Great, Lent's coming up next week. I get uncomfortable just thinking of all those cheery folks who hunker down like the groundhog, waiting for the end of 40 days and 40 nights. And don't get me started on ashes on my forehead. I did that a couple of times and it creeped me out.
For starters, Lent means slow, and I move at a pretty good clip, age and weather notwithstanding. So I don't want to keep thinking slow, even if it's only for a while. I wouldn't mind allegro, or even andante, but lent slows me down.
Then there's that fasting thing which I never got. When I was in grade school, I took wonderful, sticky, peach jam sandwiches for lunch on Fridays because I never acquired a taste for peanut butter. At night, I'd eat my favorite meal of all: fish sticks and tater tots. So where was the fast, I ask you? And how does "fast" go with lent which means slow? That stops me. If I can eat my favorite foods, how is it any kind of sacrifice? If fasting meant you had to eat peanut butter, I would understand completely, but not when I'm feasting on mac and cheese, or tuna casserole, or Velveeta sandwiches on Kreamo. Those were my Lent mainstays and I never felt the pinch of fasting.
Past fasting, where you eat less or stop eating meat, there's the whole giving up thing. My mother found out sometime in the 1950s that Lent doesn't technically include Sundays, so she would give up her favorite snack, fresh, homemade popcorn, and make huge batches of it on Sundays. I got really confused by this because we ended up eating way more popcorn in Lent on non-Lent Sunday afternoons than any other time of the year.
I have known people to give up TV shows, chocolate, desserts in general, and riding in cars, in favor of walking. Over the course of my more observant Lents, I have given up all those things and more and I have nothing to show for it. It's dumb to sit over a nice lunch with friends comparing Lenten give-ups, or whatever they're called. "Oh, I can't wait until Easter to eat chocolate again," or "I never thought I'd be able to give up Twinkies for more than a few hours." And now, everybody has to give up Twinkies. What a waste.
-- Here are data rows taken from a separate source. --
Simulation summary

With DD-r2SCANH with spin-orbit coupling, we obtain for Ti2Ir2SnTe (I-42d) a DD-r2SCANH minimum direct gap minus fundamental gap of 0.00 eV.
Calculations on orthorhombic beryllium silicon nitride with DD-r2SCANH yield a DD-r2SCANH minimum direct gap minus fundamental gap of 0.17 eV.
Calculations on Sr2CaAl2N4 (C2/c) with DD-r2SCANH with spin-orbit coupling yield a DD-r2SCANH minimum direct gap minus fundamental gap of 0.00 eV.
Calculations on LiIn2Al2As3Se2 (I-4m2) with DD-r2SCANH with spin-orbit coupling yield a DD-r2SCANH minimum direct gap minus fundamental gap of 0.00 eV.
With DD-r2SCANH with spin-orbit coupling, we obtain for KLiBa2Ge4Te (P-42m) a DD-r2SCANH minimum direct gap minus fundamental gap of 0.18 eV.
With DD-r2SCANH with spin-orbit coupling, we obtain for Nb5V7O30 (P2) a DD-r2SCANH minimum direct gap minus fundamental gap of 0.04 eV.
Calculations on Ba3ScSb3 (Cmce) with DD-r2SCANH with spin-orbit coupling yield a DD-r2SCANH minimum direct gap minus fundamental gap of 0.00 eV.
Calculations on Ba2ZrSe2S2 (I4/mmm) with DD-r2SCANH with spin-orbit coupling yield a DD-r2SCANH minimum direct gap minus fundamental gap of 0.00 eV.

crystal  space group  functional  net spin moment [μB/atom]
AsCuMg₂S  P3m1, No. 156  DFT (r2SCAN)  0.00
P₃Pt₉Sb₂Sr  P6₃/mmc, No. 194  DFT (r2SCAN)  0.00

Simulation summary

crystal  space group  method  remark  E_form [eV per atom]
trigonal BaFe₂Si₂O₈  P3̄c1  PBE+U  -  -2.73
triclinic NiNb₂O₆  P1̄  DFT (r2SCAN)  doubtful: it includes the strain energy of another functional's geometry  -2.47
tetragonal TlGaSeTe  P4mm  MACE-MPA-0 (machine-learned potential)  -  -0.10
orthorhombic MgAg₂NiF₇  Imma  PBE+U  -  -2.29
NbRu2Co3  P3m1  DFT-PBEsol  -  0.19
trigonal Cd₂Sn₂S₃Te  P3m1  PBE+D3(BJ)  -  -0.40
cubic Ti₄Co₃Ni₅Sn₄  P4̄3m  DFT-PBE  -  -0.38
rhombohedral LaScB₂Se₆  R3̄  MACE-MPA-0 (machine-learned potential)  -  -0.88
Fe6CoPt  P4/mmm  DFT-PBEsol  -  -0.03
monoclinic InSbS₃  C2/m  DFT (LDA)  -  -0.47
MgCd4SSe4  Imm2  DFT-PBEsol  -  -0.71
cubic KYSn₂O₆  Fm3̄m  SCAN  -  -2.20
Ta3Zr3Sb2  Pmm2  PET-OMat-S (machine-learned potential)  -  -0.20
tetragonal ordered Sn₀.₅Ge₀.₅O  P4/nmm  DFT (LDA)  doubtful: it includes the strain energy of another functional's geometry  -1.40
Ag3Cu2NiSn2  R3m  DFT (r2SCAN)  doubtful: it includes the strain energy of another functional's geometry  0.17
tetragonal NaAgPdH₄  P4₂/mmc  DFT-PBE  -  -0.02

First-principles data

[HISS+SOC] NaSrAs(110) surface [F-43m, #216], 7.6 Å thick layer: computed bandgap energy = 1.33 eV
[HSE06] FeCo2Pt, (100) film, about 7 Å thick, with Mn for the outermost Fe: computed bandgap energy = 0.00 eV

Computed values

| formula | space group | case | experimental value | method | remark | electron affinity [eV] |
|---|---|---|---|---|---|---|
| alpha-cristobalite GeO2 | P41212 | (100) surface, 10.0 Å film | - | PBEsol+D3(BJ) | - | 5.05 |
| ScInN₂ | No. 123 | (110) slab, 11.4 Å thick film | - | PBE+D2 | - | 3.66 |
| corundum-type In2O3 | R-3c | (0001) surface, 9.7 Å film | In2O3 (Ia-3): electron affinity = 4.5 eV | DFT-PBE | - | 4.98 |
| 3R-MoSe₂ | No. 160 | 2D sheet, layer count 2 | - | r2SCAN+rVV10 | doubtful | 4.07 |
| GaSe | - | neutral Se vacancy in a sheet, simulation box of 36 atoms | - | DFT (LDA) | doubtful | 4.74 |
| HfTiS4 | P2/m | sheet, 1 layer | - | DFT-PBEsol | - | 5.71 |
| Pb₂TeS | No. 166 | (11-20) slab, 4.4 Å thick film | - | DFT-PBEsol | - | 3.36 |
| Li₂HCl | No. 166 | (11-20) slab, 8.3 Å thick film | - | HSE06@PBE | - | 1.42 |
| rutile (TiO₂) | - | (001) slab, 5.9 Å thick film | TiO2 (rutile, P42/mnm): electron affinity = 4 eV | vdW-DF | - | 4.12 |
| WSSe | No. 156 | 2D sheet, layer count 3 | - | PBE+D3(BJ) | doubtful | 5.25 |
| GaAlSb₂ | No. 160 | (11-20) slab, 4.3 Å thick film | - | PBE+D3 | - | 3.76 |
| AlGaAs₂ | No. 8 | (010) slab, 4.0 Å thick film | - | DFT (LDA) | - | 3.98 |
| anatase HfO2 | I41/amd | (001) surface, 10.6 Å film | HfO2 (phase not stated): electron affinity = 2.7 eV | DFT-PBE | - | 2.35 |
| PbSnO₃ | No. 63 | (110) slab, 12.4 Å thick film | - | DFT-r2SCAN | - | 3.43 |
| periclase (MgO) | - | (110) slab, 13.5 Å thick film | MgO (Fm-3m): electron affinity = 1 eV | HSEsol | - | 2.32 |
| Ge₂Sc₂Se₂Te₃ | No. 8 | (010) slab, 5.7 Å thick film | - | DFT-PBEsol | - | 3.67 |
Simulation summary

monoclinic RbScGeBr2Cl4 (C2); r²SCAN; maximum zone-centre vibrational frequency of the computational cell: 302.0 cm^-1; ΔH_mix relative to RbScGeCl6 (P312) and RbScGeBr6 (P312): -2.560 meV/atom
monoclinic In2Sn (C2/m); PBEsol (remark: doubtful); DOS within ~0.2 eV of EF: 0.444 states/eV per atom
tetragonal PbBr2 (P4_2/mnm); HSE06; calculated band gap Eg: 3.4 eV; vs experimental value: PbBr2 (Pnma): band gap 4.1 eV (8 K, two-photon excitation spectroscopy)
monoclinic Zr2InAs (Cm); HSE06; mean atomic volume: 22 Å³/atom
rhombohedral Ca2Cu3Si (R-3m), fixed Ca2Ir3Si cell; r²SCAN; mean nearest-neighbour distance: 2.657 Å; mean Cu-site bond distance (CN = 12): 2.867 Å
Sc6Sn2C (Fm-3m), on the lattice of Sc6Sn2O; HSE06; DOS within ~0.2 eV of EF: 0.799 states/eV per atom
Hf3ZrC2S2 (P3m1); HSE06 (remark: doubtful: it includes the strain energy of another functional's geometry); formation energy: -1.5 eV/atom
orthorhombic K4H3Br (Pmmm); PBEsol; G_VRH: 9.46 GPa; aggregate Young's modulus Y (VRH): 23.37 GPa; maximum zone-centre vibrational frequency of the computational cell: 653.6 cm^-1; Voigt-Reuss-Hill Poisson ratio ν_VRH: 0.235; longitudinal sound velocity vl (polycrystalline): 3.817 km/s; transverse wave speed cT in a polycrystalline solid: 2.247 km/s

r²SCAN+D3(BJ)-ATM predicts that orthorhombic CuNaSe (Cmcm) has a static dielectric constant of 9.9.
r²SCAN+D4 predicts that BaSrAgAuO4 (P-1) (remark: doubtful) has a static dielectric constant of 15.6.
r2SCAN meta-GGA predicts that MgCd2BeS4 (Pm) has a static dielectric constant of 8.6.
r2SCAN meta-GGA predicts that cubic In2BaO4 (Fd-3m) (at 6 GPa) has a static dielectric constant of 9.9.
GGA-PBEsol predicts that tetragonal AgLi2NaI4 (I-42m) (-3% uniaxial strain along [110]) has a static dielectric constant of 5.2.
PBEsol+U predicts that 2H-CuScO2 has a static dielectric constant of 12.5.
r2SCAN meta-GGA predicts that orthorhombic Zn2MgTe3 (Cmc21) has a static dielectric constant of 9.2.
r²SCAN+D3(BJ) gives tetragonal Ca3BeO4 (I-42m) a static dielectric constant of 13.6.
GGA-PBEsol predicts that rhombohedral CaGeTe2 (R-3m) (at 1 GPa) has a static dielectric constant of 37.1.
r2SCAN meta-GGA predicts that trigonal AcLi2NaP2 (P-3m1) (-1.5% biaxial strain in the (0001) plane) has a static dielectric constant of 21.7.
r²SCAN+D3(BJ)-ATM gives orthorhombic TiAg2Rb2Se4 (C222) a static dielectric constant of 8.9.
r2SCAN meta-GGA predicts that M'-TaLuO4 has a static dielectric constant of 18.0. Experimentally, it has a static permittivity of 16.2 (M'-type fergusonite, P2/a, ceramic, 300 K, infrared reflectivity fit).
GGA-PBEsol gives cubic RhAsTe (P213) (on the lattice of RhAsSe) (remark: doubtful) a static dielectric constant of 28.6.
r²SCAN+D3(BJ) predicts that tetragonal Hf3Ba4O10 (I4/mmm) (at 2 GPa) has a static dielectric constant of 28.8.
r2SCAN meta-GGA predicts that hexagonal SrHOI (P63mc) (at 3 GPa) has a static dielectric constant of 6.4.
r2SCAN meta-GGA gives cubic TaKF6 (Fm-3m) a static dielectric constant of 3.4.
GGA-PBEsol predicts that orthorhombic Be4ZnS2Se3 (Imm2) has a static dielectric constant of 8.2.
GGA-PBEsol gives cubic ordered Mg0.25Zn0.75Te (P-43m) a static dielectric constant of 10.6.
r2SCAN meta-GGA predicts that tetragonal Cd2SiS4 (I-42m) (+1% uniaxial strain along [100]) has a static dielectric constant of 8.7.
GGA-PBEsol predicts that monoclinic Ga2SrO4 (C2) (on the lattice of SrAl2O4) has a static dielectric constant of 11.2. Experimentally, unstrained Ga2SrO4 (P21/c) has a static permittivity of 9.2 (ceramic, microwave frequency, sintered at 1275 C).
GGA-PBEsol gives ScGaN2 (P2/m) (remark: doubtful) a static dielectric constant of 78.2.
r2SCAN meta-GGA predicts that 21R-SiC (+1.2% uniaxial strain along [1-100]) has a static dielectric constant of 10.0. Experimentally, unstrained SiC (α, wurtzite type) has a static permittivity of 10.2 (at 1 MHz).
LDA+U gives rhombohedral TiLa2MgO6 (R-3) a static dielectric constant of 42.8. As measured, La(Mg0.5Ti0.5)O3 (alloy, P21/c) has a static permittivity of 27 (ceramic, microwave frequency, sol-gel prepared).
GGA-PBEsol predicts that trigonal PdV2BaO8 (P-3) (+2% biaxial strain in the (11-20) plane, other dimensions held) has a static dielectric constant of 14.9.
r2SCAN meta-GGA predicts that orthorhombic Zn2Cd2S3Se (Cmm2) (+1.2% uniaxial strain along [010]) has a static dielectric constant of 9.3.
GGA-PBEsol gives KAgC2N2 (C2/m) a static dielectric constant of 3.7.
GGA-PBEsol gives Cu2ZnSiS4 (Pmn21) (-1.5% biaxial strain in the (001) plane) a static dielectric constant of 9.6.
GGA-PBEsol gives cubic GaAuHf (F-43m) (remark: doubtful) a static dielectric constant of 23.0.
r2SCAN meta-GGA gives rhombohedral ZnNaSeH (R-3m) (+1.5% biaxial strain in the (11-20) plane, other dimensions held) a static dielectric constant of 10.3.
GGA-PBEsol gives monoclinic Y2InScN4 (Cm) (remark: doubtful) a static dielectric constant of 57.1.
r²SCAN+D4 gives Ba2SrCaBi2Br2 (R3m) a static dielectric constant of 10.5.
r2SCAN meta-GGA gives rhombohedral Zn3CdSe3Te (R3m) (remark: doubtful) a static dielectric constant of 10.2.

crystal & space group & system & functional & shear modulus G [GPa] & Young's modulus E [GPa] \\
\hline
MoNiP & P-62m & - & PBE & 95 & 253 \\
monoclinic tungsten dichloride dioxide (WO2Cl2) & Cc & - & r²SCAN+rVV10 & 18 & 47 \\
orthorhombic BaPdS2 & Cmcm & - & r²SCAN+rVV10 & 22 & 58 \\
rhombohedral NiPtF6 & R-3 & - & r2SCAN & 32 & 80 \\
cubic Cs2NaLaF6 & Fm-3m & - & PBE & 13.7 & 35 \\
tetragonal MnB4O6N & I-4m2 & - & r2SCAN & 142 & 361 \\
tetragonal MgFeGe & P4/nmm & - & r2SCAN & 46 & 117 \\
orthorhombic TlAgHgTeSe & Pnma & without spin polarization & r²SCAN+rVV10 & 12.9 & 34.9 \\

Compound  Symmetry  Method  Average volume per atom [Å³ per atom]
CaTe2  Pa-3  GGA-PBE  37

Computed values

PET-OMat-S (machine-learned potential) gives RuNi2Cu [P-6m2, No. 187] a bulk modulus B0 of 194 GPa.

So, I decided years ago that I would take Lent on my own terms. I don't give up things, I don't fast, and I shun all guilt associated with it. I do things. During Lent, I slow down to see where I can spread a little genuine kindness. I figure if I can do that successfully, at the end of the 40 days and 40 nights, I will have accomplished something that no amount of chocolate fasting or popcorn rejection will match. I will have increased my own karma by a tiny percentage and that's all fine, because everyone else will benefit as well.